**THE PROBLEM:** Using the code in the custom validator guide below, explain in one to three sentences why PercentageValidator would report an issue for a numeric column that contains the value 120.

**TEXT PROVIDED:**
──────────────────────────────

Custom Validator Development Guide¶
This document describes how to develop custom validators using the Truthound SDK.
Overview¶
The Truthound SDK provides three approaches for creating custom validators:
- Decorator Approach - Add metadata to classes and register them with the registry
- Builder Pattern - Create validators using a fluent API without subclassing
- Template Inheritance - Extend predefined template classes
1. Decorator Approach¶
@custom_validator¶
The most common approach for creating custom validators.
from truthound.validators.sdk import custom_validator
from truthound.validators.base import Validator, ValidationIssue, NumericValidatorMixin
import polars as pl
@custom_validator(
name="percentage_range",
category="numeric",
description="Validates values are valid percentages (0-100)",
version="1.0.0",
author="your-name@example.com",
tags=["numeric", "range", "percentage"],
examples=[
"PercentageValidator()",
"PercentageValidator(columns=('rate', 'ratio'))",
],
config_schema={
"type": "object",
"properties": {
"allow_zero": {"type": "boolean", "default": True}
}
},
auto_register=True, # Default: True
)
class PercentageValidator(Validator, NumericValidatorMixin):
def validate(self, lf: pl.LazyFrame) -> list[ValidationIssue]:
issues = []
for col in self._get_numeric_columns(lf):
# Range validation logic for 0-100
count = (
lf.filter(
(pl.col(col) < 0) | (pl.col(col) > 100)
)
.select(pl.len())
.collect()
.item()
)
if count > 0:
issues.append(
ValidationIssue(
column=col,
issue_type="invalid_percentage",
count=count,
severity=self.config.severity_override or Severity.MEDIUM,
details=f"Found {count} values outside 0-100 range",
)
)
return issues
Parameters¶
| Parameter | Type | Default | Description |
|---|---|---|---|
name |
str |
(required) | Unique validator name |
category |
str |
"custom" |
Validator category |
description |
str |
"" |
Human-readable description |
version |
str |
"1.0.0" |
Semantic version |
author |
str |
"" |
Author name/email |
tags |
list[str] |
None |
Tags for filtering/searching |
examples |
list[str] |
None |
Usage examples for documentation |
config_schema |
dict |
None |
Configuration JSON schema |
auto_register |
bool |
True |
Whether to automatically register with the registry |
@register_validator¶
Registers an existing validator class with the registry.
from truthound.validators.sdk import register_validator
@register_validator
class MyValidator(Validator):
name = "my_validator"
category = "custom"
def validate(self, lf: pl.LazyFrame) -> list[ValidationIssue]:
...
@validator_metadata¶
Adds detailed metadata to an existing validator.
from truthound.validators.sdk import validator_metadata, register_validator
@validator_metadata(
description="Validates phone number format",
version="1.0.0",
author="team@example.com",
tags=["string", "phone", "format"],
examples=[
"PhoneValidator(format='US')",
"PhoneValidator(format='KR')",
],
)

──────────────────────────────

**SOURCE MATERIAL:**

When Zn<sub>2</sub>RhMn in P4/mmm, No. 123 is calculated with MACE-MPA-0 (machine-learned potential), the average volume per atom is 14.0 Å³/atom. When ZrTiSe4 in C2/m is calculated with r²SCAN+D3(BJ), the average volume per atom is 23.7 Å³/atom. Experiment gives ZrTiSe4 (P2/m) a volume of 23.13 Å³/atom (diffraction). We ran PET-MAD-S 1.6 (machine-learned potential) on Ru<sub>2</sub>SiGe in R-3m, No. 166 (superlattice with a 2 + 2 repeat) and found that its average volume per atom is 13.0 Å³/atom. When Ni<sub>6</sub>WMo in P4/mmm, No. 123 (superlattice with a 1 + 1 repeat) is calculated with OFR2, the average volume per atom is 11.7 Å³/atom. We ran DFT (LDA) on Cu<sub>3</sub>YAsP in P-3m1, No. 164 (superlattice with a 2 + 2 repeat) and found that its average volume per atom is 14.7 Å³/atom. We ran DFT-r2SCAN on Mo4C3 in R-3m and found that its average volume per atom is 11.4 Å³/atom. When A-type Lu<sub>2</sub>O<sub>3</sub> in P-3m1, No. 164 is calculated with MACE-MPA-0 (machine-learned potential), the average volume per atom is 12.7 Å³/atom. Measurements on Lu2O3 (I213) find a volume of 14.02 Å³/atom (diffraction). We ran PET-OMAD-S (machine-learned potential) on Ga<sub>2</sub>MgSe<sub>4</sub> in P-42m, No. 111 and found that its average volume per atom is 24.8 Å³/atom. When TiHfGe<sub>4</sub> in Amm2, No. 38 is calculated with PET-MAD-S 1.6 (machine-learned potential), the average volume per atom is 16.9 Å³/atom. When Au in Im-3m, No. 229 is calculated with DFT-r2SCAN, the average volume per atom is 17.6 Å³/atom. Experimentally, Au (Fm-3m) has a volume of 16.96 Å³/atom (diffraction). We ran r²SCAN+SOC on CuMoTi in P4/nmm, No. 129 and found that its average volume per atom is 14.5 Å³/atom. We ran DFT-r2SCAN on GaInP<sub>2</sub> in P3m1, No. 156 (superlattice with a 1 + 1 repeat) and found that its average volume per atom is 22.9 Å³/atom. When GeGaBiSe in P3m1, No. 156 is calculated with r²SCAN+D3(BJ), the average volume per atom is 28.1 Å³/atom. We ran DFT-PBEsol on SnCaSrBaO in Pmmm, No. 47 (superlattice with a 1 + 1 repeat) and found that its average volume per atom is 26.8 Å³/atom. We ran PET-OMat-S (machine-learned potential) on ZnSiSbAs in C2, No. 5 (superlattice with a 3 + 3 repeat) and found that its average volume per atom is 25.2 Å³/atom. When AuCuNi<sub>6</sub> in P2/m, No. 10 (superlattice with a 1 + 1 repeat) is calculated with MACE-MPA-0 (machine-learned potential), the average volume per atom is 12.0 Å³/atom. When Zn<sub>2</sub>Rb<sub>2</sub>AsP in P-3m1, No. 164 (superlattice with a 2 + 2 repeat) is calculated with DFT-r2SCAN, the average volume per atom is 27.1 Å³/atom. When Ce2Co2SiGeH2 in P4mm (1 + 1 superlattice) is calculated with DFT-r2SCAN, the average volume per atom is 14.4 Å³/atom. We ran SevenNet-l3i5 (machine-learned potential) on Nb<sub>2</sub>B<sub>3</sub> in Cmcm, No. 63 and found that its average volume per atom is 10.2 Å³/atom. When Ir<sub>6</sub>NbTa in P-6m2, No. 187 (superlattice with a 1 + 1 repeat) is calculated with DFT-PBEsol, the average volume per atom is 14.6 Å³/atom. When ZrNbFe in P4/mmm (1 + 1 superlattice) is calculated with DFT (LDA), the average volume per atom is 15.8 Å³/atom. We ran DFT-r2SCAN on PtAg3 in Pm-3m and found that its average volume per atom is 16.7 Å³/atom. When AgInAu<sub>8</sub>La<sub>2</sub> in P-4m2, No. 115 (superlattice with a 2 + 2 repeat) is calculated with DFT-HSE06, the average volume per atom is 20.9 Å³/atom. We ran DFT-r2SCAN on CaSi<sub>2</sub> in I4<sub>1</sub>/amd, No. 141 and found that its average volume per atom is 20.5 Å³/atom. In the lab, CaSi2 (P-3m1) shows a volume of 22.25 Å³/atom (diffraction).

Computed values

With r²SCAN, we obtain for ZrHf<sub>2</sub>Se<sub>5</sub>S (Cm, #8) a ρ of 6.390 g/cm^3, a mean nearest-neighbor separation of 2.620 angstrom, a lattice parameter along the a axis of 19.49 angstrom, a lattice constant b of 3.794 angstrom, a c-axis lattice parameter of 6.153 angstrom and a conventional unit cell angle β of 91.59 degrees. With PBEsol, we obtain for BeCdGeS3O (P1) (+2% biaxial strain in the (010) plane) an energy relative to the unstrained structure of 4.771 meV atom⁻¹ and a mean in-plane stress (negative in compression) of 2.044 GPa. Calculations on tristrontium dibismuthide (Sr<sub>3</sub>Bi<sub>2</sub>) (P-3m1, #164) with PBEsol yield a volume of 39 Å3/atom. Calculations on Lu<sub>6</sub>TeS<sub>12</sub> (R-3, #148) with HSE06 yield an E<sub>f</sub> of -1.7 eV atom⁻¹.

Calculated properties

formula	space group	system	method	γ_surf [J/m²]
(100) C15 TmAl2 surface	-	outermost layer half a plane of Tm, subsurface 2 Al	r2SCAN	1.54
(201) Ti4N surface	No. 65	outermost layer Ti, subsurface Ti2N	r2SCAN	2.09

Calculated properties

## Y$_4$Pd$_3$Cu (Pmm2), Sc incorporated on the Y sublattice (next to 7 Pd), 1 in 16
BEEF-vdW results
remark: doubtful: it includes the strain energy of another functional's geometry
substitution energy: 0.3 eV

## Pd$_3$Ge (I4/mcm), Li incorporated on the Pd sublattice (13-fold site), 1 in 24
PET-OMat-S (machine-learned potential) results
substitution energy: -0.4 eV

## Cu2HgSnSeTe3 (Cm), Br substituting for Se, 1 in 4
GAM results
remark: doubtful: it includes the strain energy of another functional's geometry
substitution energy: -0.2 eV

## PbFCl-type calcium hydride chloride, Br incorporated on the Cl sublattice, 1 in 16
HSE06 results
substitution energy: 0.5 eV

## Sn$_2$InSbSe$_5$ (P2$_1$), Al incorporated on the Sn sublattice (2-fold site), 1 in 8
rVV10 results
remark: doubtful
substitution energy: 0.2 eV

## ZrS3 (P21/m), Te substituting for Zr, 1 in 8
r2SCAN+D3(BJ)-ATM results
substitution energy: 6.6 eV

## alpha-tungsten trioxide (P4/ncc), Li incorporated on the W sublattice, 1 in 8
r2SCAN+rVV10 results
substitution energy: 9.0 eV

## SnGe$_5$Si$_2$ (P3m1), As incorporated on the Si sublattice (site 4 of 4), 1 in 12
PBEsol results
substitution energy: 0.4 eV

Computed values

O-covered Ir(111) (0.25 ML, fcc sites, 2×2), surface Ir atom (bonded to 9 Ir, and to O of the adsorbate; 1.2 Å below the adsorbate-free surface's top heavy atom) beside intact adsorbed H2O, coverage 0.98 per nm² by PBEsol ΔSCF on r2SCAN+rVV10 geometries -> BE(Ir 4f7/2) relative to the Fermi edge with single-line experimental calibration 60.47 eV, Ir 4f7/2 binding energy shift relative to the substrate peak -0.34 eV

──────────────────────────────

**REPLY TO THE EXERCISE:** PercentageValidator filters each numeric column for values less than 0 or greater than 100 and counts them. Since 120 is greater than 100, the count is above 0, so the code appends a ValidationIssue of type "invalid_percentage" for that column.